You should see a tax advisor if you are unsure how your investments will be taxed.
Investing More Than You Can Afford
“This company will have a nice bump, so I’ll just take next month’s rent, buy a few shares, hit the bump, sell everything, get the rent back and have the extra for myself” — something gambling addicts think to themselves and unwise investors might think. Just as with gambling don’t invest more than you can afford to lose.
Charts and Financials
Some brokerages like TD Ameritrade overload users with access to different investing resources such as advanced charting, more market information, analysis ratings, etcetera, which can all be overwhelming to those unaccustomed to advanced charting and data analysis.
Robinhood, on the other hand, offers only a standard price movement line chart, candlestick chart, and limited information on the company. They offer a gold subscription service for only 5 dollars a month that has additional information about a company, but no useful additional charting or metric features. For the beginning investor who doesn’t know they need these things, they might rely on the little they have but are then limiting themselves in making informed decisions.
As an investor I recommend downloading a few other apps with more charting information, listening to podcasts, and reading up on what you need to know to help you decide between the information overload of some services to the missing information in others.
A day trader is someone who buys and sells stock within the same day. The rules around this are relevant because if you get classified as a day trader, the amount of taxes you pay on your trades goes up. It can be easy to unintentionally get classified as a day trader since the services are now free. You do a few day trades during the week and suddenly you are a day trader. So, be sure to monitor the number of trades you do in a single day during the week.
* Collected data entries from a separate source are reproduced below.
Bi<sub>2</sub>In<sub>12</sub>Ta<sub>6</sub>N<sub>3</sub> [No. 5] | ML-r²SCAN | orientation-averaged linear expansion coefficient α(300 K): 11.8 10⁻⁶/K
NbSi<sub>3</sub> [No. 63] | ML-r2SCAN, quasi-harmonic to first order | r2SCAN-calculated average linear thermal expansivity at T = 300 K: 7.4 10⁻⁶/K
Mg<sub>6</sub>Ti<sub>15</sub>Si<sub>6</sub>Te<sub>13</sub>Ir<sub>4</sub> [No. 127] | ML-r2SCAN, quasi-harmonic to first order | r2SCAN-calculated average linear thermal expansivity at T = 300 K: 10.3 10⁻⁶/K
OB<sub>2</sub> [No. 191] | ML-r²SCAN | orientation-averaged linear expansion coefficient α(300 K): 5.0 10⁻⁶/K
nickel monosulfide (NiS) [No. 62] | ML-r2SCAN, quasi-harmonic to first order | r2SCAN-calculated average linear thermal expansivity at T = 300 K: 11.3 10⁻⁶/K
InTi<sub>2</sub>Zr [No. 123] | ML-r²SCAN | orientation-averaged linear expansion coefficient α(300 K): 9.0 10⁻⁶/K
IrBi2In7Sr14 [P-3m1] | ML-r2SCAN, quasi-harmonic to first order | r2SCAN-calculated average linear thermal expansivity at T = 300 K: 17.5 10⁻⁶/K
Zn3BeSe4 [P-43m] | ML-r²SCAN | orientation-averaged linear expansion coefficient α(300 K): 8.3 10⁻⁶/K
InAgFr<sub>2</sub>F<sub>6</sub> [No. 225] | ML-r2SCAN, quasi-harmonic to first order | r2SCAN-calculated average linear thermal expansivity at T = 300 K: 20.7 10⁻⁶/K
CuTi4 [Cmmm] | ML-r2SCAN, quasi-harmonic to first order | r2SCAN-calculated average linear thermal expansivity at T = 300 K: 9.3 10⁻⁶/K
Pd<sub>2</sub>Ti [No. 70] | ML-r²SCAN | orientation-averaged linear expansion coefficient α(300 K): 11.8 10⁻⁶/K
SrB<sub>2</sub>Se<sub>4</sub> [No. 9] | ML-r2SCAN+rVV10 | orientation-averaged linear expansion coefficient α(300 K): 13.3 10⁻⁶/K
Ba2Ti7O16 [R-3] | ML-r²SCAN | orientation-averaged linear expansion coefficient α(300 K): 9.8 10⁻⁶/K
BaAlCuO2(BO3) [P4bm] | ML-r2SCAN, quasi-harmonic to first order | r2SCAN-calculated average linear thermal expansivity at T = 300 K: 9.1 10⁻⁶/K
Ga<sub>2</sub>Mn<sub>5</sub>C<sub>3</sub> [No. 166] | ML-r2SCAN, quasi-harmonic to first order | r2SCAN-calculated average linear thermal expansivity at T = 300 K: 10.5 10⁻⁶/K
In<sub>3</sub>KS<sub>5</sub> [No. 12] | ML-r2SCAN, quasi-harmonic to first order | r2SCAN-calculated average linear thermal expansivity at T = 300 K: 17.3 10⁻⁶/K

Neural-network predictions for real and hypothetical materials (not simulated directly).

ML-DFT (r2SCAN) run on tetragonal Ag1 Hf4 In5(112) (space group P4/mmm, #123) finished: surface energy = 1.22 J/m2
ML-DFT (r2SCAN) run on Ag alloyed with H (T = 750 K) finished: free energy of segregation to grain boundaries = 0.01 eV
ML-DFT (r2SCAN) run on orthorhombic Nd3 O7 Sb1(001) (space group Cmcm, #63) finished: surface energy = 1.32 J/m2
ML-DFT (r2SCAN) run on stack with a mixed oxide of lutetium (75%) and vanadium (25%) between amorphous SiO2 and amorphous HfO2 (remark: a learned potential made the glass; this method failed a lab check; the HfO2 is largely crystalline) finished: threshold shift = -0.171 V
ML-r²SCAN+rVV10 run on tetragonal Sn(101)/orthorhombic Al4CO4(110) interface (remark: this method failed a lab check) finished: work of separation = 0.71 J/m²
ML-DFT (r2SCAN) run on VSn2 deposited on ZnTe(110) finished: interface energy = 0.74 J/m²
ML-r²SCAN+rVV10 run on orthorhombic WP2(010)/trigonal HfSe2(0001) interface (remark: this method failed a lab check) finished: work of separation = 0.28 J/m²
ML-DFT (r2SCAN) run on Na on AlN(0001) finished: interface energy = 1.77 J/m²
ML-DFT (r2SCAN) run on monoclinic Cu1 Sc1 Zn3 (space group P2_1/m, #11) finished: predicted band gap = 0.00 eV
ML-r²SCAN+rVV10 run on hexagonal Pt2B(10-10)/body-centered cubic W(110) interface (remark: this method failed a lab check) finished: work of separation = 4.70 J/m²
ML-r²SCAN+U+rVV10 run on tetragonal O5 Sn3 V1 (space group P4mm, #99) finished: bulk modulus = 56 GPa
ML-DFT (r2SCAN) run on YNbSi (space group P4/nmm), (001) surface finished: work function = 2.51 eV
ML-r²SCAN+rVV10 run on tetragonal Bi2 Mg2 Sr1 (space group I4/mmm, #139) finished: mean electron effective mass = 0.31 m_e
ML-r²SCAN with HSE06 band edges run on ZrNi2Si2 deposited on α-Ga2O3(11-20) (remark: this method failed a lab check) finished: electron barrier = 0.18 eV
ML-r²SCAN on a learned potential's paths run on hexagonal Ba1 Mn2 Zn9 (space group P6/mmm, #191), Ba diffusion via vacancies, path: the easiest finished: migration barrier = 1.78 eV
ML-DFT (r2SCAN) run on monoclinic Ca3 Cu1 Ge1 Rh7 (space group Cm, #8), neutral Cu monovacancy, Cu-rich finished: formation energy = 1.11 eV
ML-r²SCAN+rVV10 with HSE06 band edges run on cubic GaAs(110)/trigonal CaZn2As2(0001) interface finished: valence offset (film less substrate) = -0.29 eV
ML-DFT (r2SCAN) run on trigonal Ca5 Pt1 Rh1 (space group P3_212, #153) finished: predicted band gap = 0.00 eV
ML-DFT (r2SCAN) run on body-centered cubic strontium, S in dilute solid solution finished: heat of solution from its element = -2.69 eV
ML-r²SCAN+rVV10 run on amorphous (Ta2O5)0.5(Bi2O3)0.139(TiO2)0.23(PbO)0.131 (remark: a learned potential made the glass) finished: Young's modulus = 78 GPa
ML-DFT (r2SCAN) run on AuCu3 deposited on AlSb(001) finished: interface energy = 0.61 J/m²
ML-r²SCAN+rVV10 run on P-3m1 ZrS2(0001) on Pm-3m Na3OCl(100) (remark: this method failed a lab check) finished: work of separation = 0.62 J/m²
ML-r²SCAN+rVV10 run on tetragonal CoGa3(111)/cubic Laves phase YRh2(110) interface (remark: this method failed a lab check) finished: work of separation = 3.59 J/m²
ML-hybrid DFT (HSE06) run on rhombohedral As4 Ga4 S1 Zn1 (space group R3m, #160), Si replacing Ga (remark: further charges may be stable) finished: transition level above valence band (+1/0) = 1.46 eV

Currently the law is if you make over four-day trades during a five-day period you will get classified as a day trader.
Options trades are easy to trade when it comes to making short-term bets on companies but also an easy way to lose a lot of money for the novice. Select a company, select options, then follow the prompts to make a trade and bet if it will go up or down. This sounds easy enough but much more than just a simple up or down impacts if your options trade will close in the money.
Options as a whole are a tricky investment. I lost 500 dollars in my first options trade when I bet a company would go up and it didn’t because I didn’t know what I was doing at the time. Before doing any options trading, I highly recommend doing some studying in advance.
Don’t Get Greedy
A common mistake that new investors make is thinking, “the company is going up, so I shouldn’t sell now, I should wait for it to go up more.” We wait, only to find it goes down instead of up. Tesla is a good example of this, Elon Musk tweeted last fall about it hitting $420 a share, and people thought it actually would. But then a bit of bad news happened and the stock never hit that $420 (with the price dropping down to $250 at this point). I’ve made this mistake with Spotify. I bought the stock shortly after the IPO at $140 a share, it went up to $190 and I was thinking I should sell it, knowing that the company was not profitable at that time, but I got greedy and was waiting for it to hit $200, which it never did. At the time of this writing, it is around the $115 range. It might still go up! It might!
At The End of The Day
There are a lot of positives with no fee investing. It allows people without a lot of money to invest in companies previously reserved for those who could afford it. But it is important to remember to be cautious, especially for a new investor. Don’t get caught in momentum or the news of the day and use other resources to research a company before deciding if it is worth adding to your portfolio.
Disclaimer: I am not a professional stock advisor. So please take any advice provided with that in mind. I am speaking based on my personal experience having begun playing the stock market in the early 2000s, and my advice is based on my successes and failures.